1

I have a large dataset and ran a multiple regression with a large number of (but not all) available variables. I am trying to run a simple regression for comparison and need to use the same observations as those in the multiple regression.

What is the easiest/best way to do this? I was thinking I could create a subset containing just complete observations on the variables in the multiple regression and run both the multiple regression and simple regression on that subset, but I can't figure out how to do that.

Perhaps there is an even easier way to just identify and 'select' the observations used in the multiple regression?

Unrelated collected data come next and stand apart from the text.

Simulation summary

formula & symmetry & case & theory & remark & result \\
\hline
MgZrIrAl & #216 & - & PBEsol & - & volume 16.3 A^3/atom \\
Hf2NbCN2 & #107 & (110) face, 6.7 Å film & r²SCAN+D3(BJ)-ATM+SOC & - & DOS within ~0.2 eV of EF 0.276 states/eV per atom \\
Ba4Sn3SiGe4 & #1 & - & PET-OMat-S (machine-learned potential) & - & transverse sound velocity vt of the polycrystalline aggregate 1.925 km s⁻¹; elastic Debye temperature θD 202.2 K \\
CsVSe3 & C2221 & neutral V interstitial, 40-atom cell, from the pure elements & r²SCAN & - & defect formation enthalpy ΔHf -1.46 eV \\
IrCo5Al6 & #12 & - & PBEsol & - & unit-cell parameter a 4.040 Å; unit-cell parameter b 12.12 Å; unit-cell parameter c 5.714 Å \\
Ta3NbS8 & #160 & - & rev-vdW-DF2 & doubtful: the cells may differ in a second way, such as a distortion that only some of them made, so their differences needn't come from the stated change & DOS within ~0.4 eV of EF 0.653 states/eV per atom; E_mix (ref. TaS2 and NbS2, both R3m) -2.004 meV/atom \\
TaNb5Co7 & #160 & - & r²SCAN & doubtful: the cells may be in different spin or electronic states, so their differences needn't come from the stated change & unit-cell parameter a 4.833 Å; unit-cell parameter c 25.95 Å \\
Sc5Ru4Rh & P4/mmm & (101) surface, 9.3 Å film & PET-OMat-S (machine-learned potential) & - & surface formation energy 2.04 J m⁻² \\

I have done some extensive googling on the subject but can't find a solution so far.

AKJ
  • 47
  • 5
  • Welcome to StackOverflow. Can you provide a [reproducible example](https://stackoverflow.com/questions/5963269/how-to-make-a-great-r-reproducible-example) and provide any code you've written so far and your dataset using `dput()` (or a portion of your data or a sample dataset)? – jrcalabrese Dec 10 '22 at 15:45

1 Answers1

0

You can accomplish this by using the function model.frame(). See ?model.frame.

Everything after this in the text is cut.